This is a Quora question I was asked to answer.
By margins I am going to assume net margin, which is net income.
Think of the flow of money in a consumer goods business as a way to help you improve margins. I have a spreadsheet model accompanying this graphic here.
In the first box – activity you do to acquire customers – you potentially improve margins by optimizing your media creative and media spend to acquire customers as cheap as possible. Ideally, you target the right customers who will buy from you again because on average, a repeat customer costs 7x less to maintain than acquire a new customer.

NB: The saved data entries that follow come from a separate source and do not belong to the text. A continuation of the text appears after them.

Computed values

F-43m GaAs containing 3.4×10²⁰ cm⁻³ of Mg_Ga defects (1.56% of Ga sites), neutral dopants arranged periodically, fixed undoped r2SCAN cell, without spin-orbit interaction
functional: LAK on r²SCAN geometries
remark: not checked against measurements
Fermi level below the valence band edge (undoped host with as many holes in jellium): 0.141 eV

hydrogenated amorphous silicon carbide (SiC:H) with 42% H (modelled as Si40C44H60), reaction Si-CH3 + NH3 → Si-NH2 + CH4 of one molecule with one Si-CH3 bond, at one 1.85 Å bond picked for a low transition state, with the attacked Si bonded to 4 C, and the leaving C to 3 H and 1 Si at angles of 105°, 111° and 116° to the bond
functional: PBE0-D3(BJ) on r²SCAN+rVV10 geometries
remark: the glass is a bond-switching model
computed gap of the cell at Γ (before the molecule comes): 4.57 eV
computed gap of the cell at Γ (with the molecule beside it, before it reacts): 4.55 eV
computed gap of the cell at Γ (at the transition state): 4.52 eV
computed gap of the cell at Γ (in the product): 4.57 eV

gas-phase dissociation GeMe3Et → GeMe2Et + CH3
functional: ωB97M-V//ωB97X-D3(BJ)
remark: not checked against measurements
bond dissociation energy at 0 K: 3.44 eV

Si substituting for Sc at the Σ11 (113)[1-10] symmetric tilt grain boundary in L12 Al3Sc, most stable site, one solute atom per 1.11 nm²
functional: r2SCAN
shortest Si-Al distance from the solute: 2.46 Å
shortest Si-Sc distance from the solute: 2.73 Å
Bader charge of the Si solute: -2.16 e
Voronoi volume of the Si solute: 16.9 Å³

corundum (Al<sub>2</sub>O<sub>3</sub>), Se<sub>O</sub> center, M<sub>tot</sub> = 0 μ_B at q = +2, M<sub>tot</sub> = 1 μ_B at q = +1
functional: r²SCAN + one-dimensional multiphonon theory with HSE06 coupling
remark: one charge is never the lowest (negative U); a lower electronic state was found; one vibration describes it poorly; such values missed their lab check badly, and real capture can be far faster
direct multiphonon capture cross-section at 300 K (hole capture at charge +1): 3.7e-18 cm²

clean c-TaN(100) with a distorted structure, C atom (in C5H7O; bonded to O and 2 C) of reacted acetylacetone (enol) (split into C5H7O (on Ta) and OH (on Ta)), θ = 0.65 nm⁻²
functional: RPBE ΔSCF on r²SCAN+rVV10 geometries
remark: its lab check passed, but had no case like this; the thin slab distorts; the surface is metastable, as it has a lower form; the slab is probably too thin, so it may be 0.4 eV off; other products may be lower
core-level C 1s binding energy (from the Fermi level, calibrated to one measured line): 285.04 eV

gas-phase dissociative attachment (e + C<sub>6</sub>F<sub>12</sub>O → C<sub>2</sub>F<sub>5</sub>⁻ + (CF<sub>3</sub>)<sub>2</sub>CFCO), parent molecule: perfluoro(2-methyl-3-pentanone)
functional: ωB97M-V//ωB97X-D3(BJ)
remark: not checked against measurements
thermochemical threshold energy at 0 K: 1.40 eV

SrCa<sub>2</sub>In<sub>2</sub>Ge (Cmcm, No. 63), r²SCAN geometry, a < b < c setting
functional: PBEsol
product ρλ of resistivity and mean free path (constant mean free path, along a): 14.9 ×10⁻¹⁶ Ω m²
product ρλ of resistivity and mean free path (constant mean free path, along b): 78.3 ×10⁻¹⁶ Ω m²
product ρλ of resistivity and mean free path (constant mean free path, along c): 91.4 ×10⁻¹⁶ Ω m²
product ρλ of resistivity and mean free path (constant mean free path, from the conductivity's mean over directions): 33.0 ×10⁻¹⁶ Ω m²

bulk crystalline ScF<sub>3</sub> (Pm-3m), etch reaction ScF3(s) + 2 HBr(g) → ScFBr2(g) + 2 HF(g)
functional: r²SCAN+rVV10
overall reaction energy per atom removed: 3.92 eV

thermally driven ALD of molybdenum on Mo(110) with [Mo(η5-C5H5)(CO)2(NO)] in the first half-cycle and O<sub>3</sub> in the second, doses: 10 Pa for 2 s then 100 Pa for 10 s, with 5 s purges
functional: a mean-field microkinetic model on RPBE//rev-vdW-DF2 (worse than guessing on published processes)
remark: this model missed its lab check; the model has no sink for the precursor's carbon, so any that stays limits growth; saturation is unsure, as dense layers rebuild the surface; self-limited growth, with solid Mo4O11 favoured; the cycles swing, perhaps falsely, and their mean is taken
net Mo growth per cycle (300 °C): 0.26 atoms/nm²

an O vacancy near the interface of amorphous Al2O3 on bixbyite In2O3(001), 4.7 Å into the bixbyite In2O3 from interface 1, total charge +2, reaction: H in the O vacancy + H on a nearby anion → the vacancy + H2
functional: HISS + transition-state theory with a kT/h prefactor
remark: one path at one site in one model; the H2 is bound to the site; not checked against measurements
log10 of the zero-point-corrected forward rate per second (at 125 °C): 0.6
log10 of the zero-point-corrected forward rate per second (at 400 °C): 5.8

Σ7 (111) twist grain boundary in fluorite CoSi2
functional: PBEsol + Landauer transport
remark: the same calculation in r2SCAN missed its lab check on pure metals' clean boundaries
specific resistance: 1.81 fΩ m²
mean electron reflection probability: 60.2 %
Landauer conductance per area: 0.3320 ×10¹⁵ S/m²

phosphorus-doped 2H-MoS<sub>2</sub> (P63/mmc) at a doping level of 3.7×10²⁰ atoms/cm³ (1% S-site substitution), bulk layered material, ordered neutral dopants, lattice constants fixed at pristine r2SCAN+rVV10 values, SOC neglected
functional: r²SCAN on r²SCAN+rVV10 geometries
remark: not checked against measurements
shift of the valence band edge on doping (aligned at the host's cores): 0.049 eV
spectral weight kept by the valence band edge: 96 %
share of the valence band edge on P: 2.0 %
shift of the conduction band edge on doping (aligned at the host's cores): 0.013 eV
spectral weight kept by the conduction band edge: 99 %
share of the conduction band edge on P: 0.1 %

non-crystalline HfO<sub>2</sub> with 6.7 surface OH groups per square nanometer, reaction O-[C4H12NSi]* + HfCpCl3 → O-Hf(C5H5)Cl2* + [C4H12NSi]Cl (HfCpCl3 = trichloro(cyclopentadienyl)hafnium) at a full inhibitor layer of bis(dimethylamino)dimethylsilane (bound by SiMe2(NMe2)2 + H* → SiC4H12N* + C2H7N; 1.7 per nm²), lateral cell area: 1.19 nm²
functional: HSE06-D3(BJ)//r²SCAN+rVV10
remark: not checked against measurements; one patch of a glass that a learned potential made
reaction energy (from the separated reactants to the adsorbed products): 0.15 eV
reaction energy (from the separated reactants to the separated products): 0.25 eV

polar orthorhombic (Pca21) HfO2 with La on 12.5% of the cation sites and Ta on 12.5% of the cation sites, stress-free, one quasi-random Hf24La4Ta4O64 cell
functional: r²SCAN+rVV10
remark: not checked against measurements; the polar phase is strongly distorted; uncertain, as one strain is very soft
Hill bulk modulus: 147 GPa
Hill shear modulus: 71 GPa

a-Si<sub>3</sub>N<sub>4</sub> with 4.3 NH<sub>2</sub>/nm² and 4.3 NH/nm², reaction C2H3O2* + H* → AcOH at a full inhibitor layer of acetic acid (bound by AcOH + NH2* → C2H3O2* + NH3; 4.3 per nm²), lateral cell area: 1.16 nm²
functional: transition-state theory on HSE06-D3(BJ)//r²SCAN+rVV10
remark: r2SCAN+rVV10 missed its lab check on layers' densities and losses; a higher saddle may lie on the way; its edge-sharing tetrahedra may be unusually reactive; one patch of a glass that a learned potential made; the loss may only thin the layer; the saddle may be that of another motion; the slab has a lower form
log10 of the net rate per site in s⁻¹, ignoring competing reactions (150 °C): -30.4
log10 of the net rate per site in s⁻¹, ignoring competing reactions (250 °C): -21.1
log10 of the net rate per site in s⁻¹, ignoring competing reactions (350 °C): -14.9
log10 of the net rate per site in s⁻¹, ignoring competing reactions (450 °C): -10.4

In the second box- activity happening on your website – you potentially improve margins by optimizing your landing pages and checkout funnel, minimizing cart abandons and adding in cross-sells and upsells and downsells to maximize your order value. I built a nice logic/rules-based funnel for Woocommerce that, once installed (you will need a developer), allows you to create your own cross/up/downsells rather than have to work through a developer. Grab it here along with documentation via my Github account.
The third box – which is your operations – you potentially improve margins by focusing on cheaper COGS, more efficient operations (logistics, warehousing, administration, etc).
If your question referred to better margins on your COGS or products you purchase to resell, that I suppose is more a factor of volume – the more gives you better economies of scale, and maybe proximity of supplier – the closer they are to you then less cost in logistics.